Activity: Below are the entries to work from; restate word for word the portion that opens with the line containing "[PET-OMAD-S (machine-learned potential)]" and closes with the line containing "[SevenNet-l3i5 (machine-learned potential)]", keeping both.

[Stored items]
--- --- ---
First-principles data

aluminium oxide (R-3, No. 148), neutral V_Al center (site 3 of 3), supercell of 40 atoms, under oxygen-rich conditions by PBE (remark: doubtful: it includes the strain energy of another functional's geometry) -> formation enthalpy 3.45 eV
rutile TiO2 (P42/mnm), neutral O vacancy, 24-atom cell, O-rich by PBE -> formation enthalpy 4.53 eV
β-Sn-type indium(III) antimonide, neutral V_In center, supercell of 32 atoms, under antimony-rich conditions by PBEsol -> formation enthalpy 0.64 eV
AlPdY (P31m, No. 157), neutral V_Pd center (next to 3 Al and 6 Y), 27-atom host supercell, chemical potentials taken from the elemental phases by r2SCAN -> formation enthalpy 2.28 eV
AlCo8NbTi2 (Pmm2, No. 25), neutral Nb_Ti center (next to 12 Co, 2 Nb and 2 Ti), 24-atom host supercell, chemical potentials taken from the elemental phases by r2SCAN (remark: doubtful: it includes the strain energy of another functional's geometry) -> formation enthalpy 0.64 eV
delafossite ScCuO2 (R-3m), neutral Cu vacancy, 28-atom cell, from the pure elements by PBEsol -> formation enthalpy 1.30 eV
magnesium sulphide (P3m1, No. 156), neutral V_Mg center (site 3 of 8), supercell of 64 atoms, under magnesium-rich conditions by optB86b-vdW (remark: doubtful: it includes the strain energy of another functional's geometry) -> formation enthalpy 6.07 eV
AlLiNi4Se8 (I-4m2, No. 119), neutral V_Se center (next to 1 Al and 3 Ni), 28-atom host supercell, chemical potentials taken from the elemental phases by PBE (remark: doubtful: it includes the strain energy of another functional's geometry) -> formation enthalpy 1.15 eV
FeB-type lanthanum monosilicide, neutral V_La center, supercell of 32 atoms, under silicon-rich conditions by SevenNet-l3i5 (machine-learned potential) -> formation enthalpy 0.88 eV
zinc-blende indium(III) arsenide, neutral Cu_i center, supercell of 32 atoms, under indium-rich conditions by PET-OMat-S (machine-learned potential) -> formation enthalpy 1.01 eV
Al4AsPSb2 (P1, No. 1), neutral V_Sb center (site 2 of 2), 32-atom host supercell, chemical potentials taken from the elemental phases by PET-OMat-S (machine-learned potential) -> formation enthalpy 2.22 eV
CuGa3La (I4mm, No. 107), neutral Ga_Cu center, 25-atom host supercell, chemical potentials taken from the elemental phases by r2SCAN -> formation enthalpy -0.01 eV
AlGaInSb3 (P1, No. 1), neutral Ga_In center (site 2 of 2), 24-atom host supercell, chemical potentials taken from the elemental phases by PBE (remark: doubtful: it includes the strain energy of another functional's geometry) -> formation enthalpy -0.26 eV
AlCuGa (F-43m, No. 216), neutral V_Ga center, 24-atom host supercell, chemical potentials taken from the elemental phases by PBE (remark: doubtful: it includes the strain energy of another functional's geometry) -> formation enthalpy 1.54 eV
CdNaP (P6_3mc, No. 186), neutral V_Na center, 24-atom host supercell, chemical potentials taken from the elemental phases by MACE-MPA-0 (machine-learned potential) -> formation enthalpy 1.31 eV
AsIn2N (R3m, No. 160), neutral V_As center, 28-atom host supercell, chemical potentials taken from the elemental phases by PBE -> formation enthalpy -0.04 eV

First-principles data

OH-terminated a-InGaZnO4 with 3.4 HCl/nm² adsorbed (rearranged structure), removal of one surface atom as H2O(g), 1.16 nm² cell
functional: RPBE//r²SCAN+rVV10
remark: not checked against measurements; a rebuilt layer, which a real surface needn't reach; an upper bound; one patch of a glass that a learned potential made
removal energy (at the easiest site found, with any ligands taken from the surface): 0.68 eV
{"compound": "Ta2NbN3", "space_group": "P-6", "system": "+1.5% biaxial strain in the (0001) plane", "method": "r2SCAN meta-GGA", "density of states within about 0.2 eV of the Fermi level [states/eV per atom]": 0.099, "energy relative to the unstrained cell [meV/atom]": 10.01, "mean in-plane stress, positive in tension [GPa]": 9.485}
{"compound": "rhombohedral InAlO3", "space_group": "R3c", "system": "(0001) plane strained biaxially by -0.5%", "method": "DFT (PBEsol)", "hole mass (harmonic mean over directions) [m_e]": 2.504, "energy relative to the unstrained cell [meV/atom]": 0.740, "mean in-plane stress, positive in tension [GPa]": -2.352}
{"compound": "monoclinic C7H5N", "space_group": "Pc", "method": "DFT-LDA", "remark": "doubtful", "hole mass (harmonic mean over directions) [m_e]": 2.777}
{"compound": "orthorhombic BiN2F5", "space_group": "Immm", "system": "(100) plane strained biaxially by -1.5%", "method": "PBEsol0", "calculated smallest direct gap [eV]": 5.374}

First-principles data

- perovskite LaAlO3, (001) film at +2% biaxial strain, space group Imma: r²SCAN+rVV10 (remark: not checked against measurements) effective CN of Al atoms 6, largest deviation of Al from its ideal lattice site 0.00 Å, largest deviation of O from its ideal lattice site 0.23 Å
- wurtzite AlN co-doped with Ca (8.33% of cation sites) and Si (8.33% of cation sites), unstressed, disorder represented by a single Al40Ca4Si4N48 quasirandom cell: r²SCAN+rVV10 average effective coordination number of Al 3.9, average bond length lav of Al 1.892 Å, average effective coordination number of Ca 4.0, average bond length lav of Ca 2.220 Å, average effective coordination number of Si 3.9, average bond length lav of Si 1.786 Å
- wurtzite Al0.67Sc0.33N with substitutional Si (4.17% of cations) and substitutional C (4.17% of anions), unstressed, disorder represented by a single Al30Sc16Si2C2N46 quasirandom cell: r²SCAN+rVV10 average effective coordination number of Al 4.0, average bond length lav of Al 1.911 Å, average effective coordination number of Sc 4.0, average bond length lav of Sc 2.082 Å, average effective coordination number of Si 4.0, average bond length lav of Si 1.794 Å
- antipolar orthorhombic (Pbca) Hf0.5Zr0.5O2 with Al on 6.25% of the cation sites, Ga on 6.25% of the cation sites and compensating vacancies on 3.12% of the O sites, stress-free, one quasi-random Hf14Zr14Al2Ga2O62 cell: r²SCAN+rVV10 average effective coordination number of Al 5.3, average bond length lav of Al 1.928 Å, average effective coordination number of Hf 6.7, average bond length lav of Hf 2.123 Å, average effective coordination number of Zr 6.6, average bond length lav of Zr 2.142 Å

First-principles data

A neutral lanthanum antisite on the silver site (LaAg) in La2AgGa2 [C2/m] (vs. pure elements, 30 atoms/cell) was studied in DFT (PBEsol), where its ΔEf equals 0.9 eV.

Within r2SCAN meta-GGA, Mg2WMoO6 [R3] is found to have a DOS near EF (about ±0.4 eV) of 0.265 states/eV per atom, a spin polarisation near the Fermi level of -94.23 % and a largest local spin magnetic moment μ_spin of 1.719 Bohr magnetons.

Hafnium incorporated on the lanthanum sublattice (HfLa) (12-fold site) in La2Sn5 [P2/m] (1 in every 8 substituted) was studied in DFT (PBEsol), where its unit cell dimension a equals 4.614 Å, its lattice constant b equals 4.661 Å, its unit-cell parameter c equals 17.50 Å, its avg. dopant–NN distance (12 neighbors) equals 3.231 Å and its ΔV/V (per-atom volumes) equals -1.519 %.

Within HSE06 hybrid DFT, PbHgZn2Te4 [Pmm2] is found to have a theoretical widest DOS gap near the Fermi level EF of 1.181 eV and a theoretical E_LUMO − E_HOMO of 1.181 eV.

A neutral palladium vacancy defect (VPd) (next to 4 Hf and 8 Pd) in HfPd5Cu2 [C2/m] (32-atom simulation cell) was studied in r²SCAN+SOC, where its DOS near EF (about ±0.4 eV) equals 0.289 states/eV per atom.

Within AM05, tellurium incorporated on the phosphorus sublattice (TeP) (site 1 of 2) in Al3PAs2 [Pm] (1 in every 8 substituted) (remark: doubtful: it includes the strain energy of another functional's geometry) is found to have a substitutional energy of 1.2 eV.

A neutral fluorine vacancy defect (VF) (next to 1 Ni) in a sheet of NiBi2F8 (33-atom simulation cell) was studied in HISS, where its theoretical widest DOS gap near the Fermi level EF equals 2.756 eV, its theoretical E_LUMO − E_HOMO equals 2.068 eV, its total spin moment ms of the cell equals 5 Bohr magnetons and its largest local spin magnetic moment μ_spin equals 1.811 Bohr magnetons.

Within HSE12s, the (010) surface of Ca2Ir2InSn3 [Cm] (4.3 Å film) (remark: doubtful: it includes the strain energy of another functional's geometry) is found to have a surface energy γ of 1.0 J m-2.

A surface Ti atom (bonded to 5 N, and to I of the adsorbate; 0.1 Å below the adsorbate-free surface's top heavy atom; one of 4 alike) beside intact adsorbed HfI4 on bare, unpassivated (100) TiN (coverage 0.86 per nm²) was studied in r2SCAN ΔSCF on r2SCAN+rVV10 geometries (remark: its lab check passed, but had no case like this; its calibration, in a metal, may not carry over), where its Ti 2p3/2 core-level binding energy (CLBE, Fermi-level reference, aligned to one measured peak) equals 454.75 eV.
A surface Ti atom (bonded to 10 Si; 2.1 Å below the surface's top heavy atom; one of 4 alike) of bare C54-TiSi2(001) was studied in RPBE ΔSCF on r2SCAN+rVV10 geometries (remark: its lab check passed, but had no case like this; the thin slab distorts; the surface is metastable, as it has a lower form; its calibration, in a metal, may not carry over), where its Ti 2p3/2 core-level binding energy (CLBE, Fermi-level reference, aligned to one measured peak) equals 453.70 eV.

SiOCH, modeled as methylated amorphous SiO$_{2}$ with 2.8 Si-CH$_{3}$ and 1.4 OH per nm², reaction O-H* + RuCpEt(CO)2 → O-Ru(C5H5)(CO)2* + C2H6 (RuCpEt(CO)2 = dicarbonyl(cyclopentadienyl)(ethyl)ruthenium), 1.45 nm² cell, gas at 10 Pa; transition-state theory on r2SCAN+rVV10 (remark: this method missed its lab check on sticking probabilities; a lower path may exist; one patch of a glass that a learned potential made; the slab may have a lower form; with estimated vibrations); log10 of the net rate per site in s⁻¹, ignoring competing reactions (150 °C) -11.3; log10 of the net rate per site in s⁻¹, ignoring competing reactions (250 °C) -9.4; log10 of the net rate per site in s⁻¹, ignoring competing reactions (350 °C) -8.1; log10 of the net rate per site in s⁻¹, ignoring competing reactions (450 °C) -7.1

Calculated properties

## In$_2$GaAl$_2$P$_5$ [R3m]
WC results
m$_e$*: 0.13 m_0

## β-LiPb [Pm-3m]
r2SCAN results
cell volume per atom: 22.3 Å³ per atom
measured: volume 21.84 Å³/atom (diffraction)

## Hf$_3$Nb$_3$C$_2$N$_4$ [C2/m]
AM05 results
density of states within about 0.4 eV of the Fermi energy: 0.341 states/eV per atom

## NaBaTiBiO₆ [F4̄3m]
AM05 results
calculated band gap E$_g$: 0.75 eV

## Sr2TiSnO6 [Fm-3m]
HSE06+D3(BJ) results
calculated direct gap E$_g$,dir: 4.900 eV

## La$_2$NBr$_3$ [Ibam], under 3 GPa
HSE06@PBE results
calculated band gap E$_g$: 4.19 eV

## Hf3GeO8 [Cmmm]
r2SCAN results
calculated direct gap E$_g$,dir: 1.941 eV

## hexagonal La$_2$O$_2$S, (11-20) in-plane biaxial strain of -1.2%
PBEsol results
strain energy E$_s$: 3.229 meV atom⁻¹
average in-plane normal stress (+ tensile, − compressive): -2.155 GPa

## Na2PbClF6 [Fm-3m]
r2SCAN results
E$_{form}$: -1.83 eV per atom

## In$_3$BP$_4$ [P-43m]
PBE results
softest optical mode frequency at q = 0 (negative if unstable): 70.50 cm-1

## ZrNb3Si4 [Pmm2]
PBE results
cell volume per atom: 16.4 Å³ per atom

## ZrTiSiGe [Pmmm]
PET-MAD-S 1.6 (machine-learned potential) results
E$_{form}$: -0.51 eV per atom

Simulation summary

[PET-OMAD-S (machine-learned potential)] Pb4SSe3 in P21/m: bulk modulus = 49 GPa
[PET-OMat-S (machine-learned potential)] Fe₂Ni in Cmcm, no. 63: bulk modulus = 155 GPa [lab value: Fe2Ni (alloy, Fm-3m): bulk modulus 101.6 GPa (298 K, adiabatic)]
[PET-MAD-S 1.6 (machine-learned potential)] Nb₈As₃P₅ in Pmm2, no. 25: bulk modulus = 165 GPa
[PET-MAD-S 1.6 (machine-learned potential)] La₄SbSe₂S in Fmmm, no. 69: bulk modulus = 66 GPa
[PBEsol] Ta₅Mn₄Rh in P4/mmm, no. 123: bulk modulus = 257 GPa
[PBEsol] GaAl₄P₄As in Imm2, no. 44: bulk modulus = 83 GPa
[SevenNet-l3i5 (machine-learned potential)] Hf₂ZrC₂N in Cm, no. 8: bulk modulus = 235 GPa
[PBEsol] Mo2CoNi2Si4 in Imm2: bulk modulus = 191 GPa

BiClS2Zn (C2/m, no. 12) by DFT-HSE06 (remark: doubtful) → hole mass (harmonic mean over directions) 0.645 m_e
BaSr2CaSe2S2 (P2/m) by SG4 → hole mass (harmonic mean over directions) 0.452 m_e
As2CaGa2O7 (R32, no. 155) by DFT-r2SCAN (remark: doubtful) → hole mass (harmonic mean over directions) 3.145 m_e
β-As2Co2O7 by optB88-vdW+U (remark: doubtful) → hole mass (harmonic mean over directions) 1.720 m_e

a free-standing (001) film of 6 cation layers cut from polar orthorhombic (Pca21) Hf0.5Zr0.5O2, polar axis c, Hf and Zr in alternate planes, with 1 NH3 taken up on each face per 26 Å² cell, faces named by its polarization as cut
functional: HSE06 on r²SCAN+rVV10 geometries
remark: not checked against measurements; the film left that phase as it relaxed, and what it became depends on the search; rough, as the bare film leaves this phase
energy change from the bare film (per NH3 taken up, negative if favorable): -0.991 eV

unsupported 6-cation-layer (001) slab cleaved from ferroelectric o-HfO2 (Pca21), biaxially strained by -1.5%, positive and negative faces capped with OH⁻ and H⁺ respectively, 1 of each per 25 Å² cell, polar axis [001]
functional: r²SCAN+rVV10
remark: not checked against measurements; rough, as the bare film leaves this phase
energy change from the bare film (per pair of charges put on the faces, taking up H2O, negative if favorable): -0.926 eV

unsupported 8-cation-layer ZrO2 (100) slab cleaved from the tetragonal P42/nmc phase, indexed using lattice constants 3.6 × 3.6 × 5.2 Å, O-to-N exchange, 1 × (3 O out, 2 N in) per face per lateral cell of 37 Å²
functional: LDA on r²SCAN+rVV10 geometries
remark: not checked against measurements; it may have no barrier to the lower form; rough, as the bare film leaves this phase; only metastable
energy change from the bare film (per 3 O replaced by 2 N, taking up NH3 and giving off H2O, negative if favorable): 4.900 eV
--- --- ---
Answer to the exercise:
[PET-OMAD-S (machine-learned potential)] Pb4SSe3 in P21/m: bulk modulus = 49 GPa
[PET-OMat-S (machine-learned potential)] Fe₂Ni in Cmcm, no. 63: bulk modulus = 155 GPa [lab value: Fe2Ni (alloy, Fm-3m): bulk modulus 101.6 GPa (298 K, adiabatic)]
[PET-MAD-S 1.6 (machine-learned potential)] Nb₈As₃P₅ in Pmm2, no. 25: bulk modulus = 165 GPa
[PET-MAD-S 1.6 (machine-learned potential)] La₄SbSe₂S in Fmmm, no. 69: bulk modulus = 66 GPa
[PBEsol] Ta₅Mn₄Rh in P4/mmm, no. 123: bulk modulus = 257 GPa
[PBEsol] GaAl₄P₄As in Imm2, no. 44: bulk modulus = 83 GPa
[SevenNet-l3i5 (machine-learned potential)] Hf₂ZrC₂N in Cm, no. 8: bulk modulus = 235 GPa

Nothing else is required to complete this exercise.